The case concerned severe damage caused by Storm Emma to 89 pleasure craft moored in a marina. If the marina was a ‘dock’, within the meaning of Section 191 of the Merchant Shipping Act 1995, its operator could limit its potential liability to boat owners to about £550,000. If not, however, the operator’s unlimited liability could be as much as £5 million.

Ruling on the issue, a judge found that the marina itself was not a dock in the ordinary sense of the word. In ruling that the limitation of liability applied, however, he found that the concrete and polystyrene pontoons to which boats were moored did constitute a dock.
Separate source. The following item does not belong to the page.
* beta-Si3N4, Sb_N center, charge -1, spin 1/2, on the N site with 3 Si at a mean 1.74 Å, about Cs symmetry, nucleus: N with 3 Si at 1.71 to 1.73 Å, 4.51 Å from the atom with the most spin, mean of 2 alike: DD-PBE0 on HSE06 geometries (remark: this charge is never the stable one) ¹⁴N isotropic hyperfine coupling constant 4.87 MHz, ¹⁴N anisotropic hyperfine constant b (A∥ = a + 2b) 0.32 MHz, ¹⁴N quadrupole coupling constant e²qQ/h -2.09 MHz, spin density integrated over the atom's Voronoi cell 0.007 electrons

They were properly viewed as landing places, jetties or stages and those were all structures that were explicitly included in the statutory definition of a dock.

Dismissing the boat owners’ challenge to that ruling, the Court of Appeal found that the judge’s clearly correct and erudite decision accorded with common sense. The broad statutory definition of ‘dock’ was not confined to structures used in the commercial shipping trade and there was no warrant for adopting the restrictive meaning of the word advocated by the boat owners.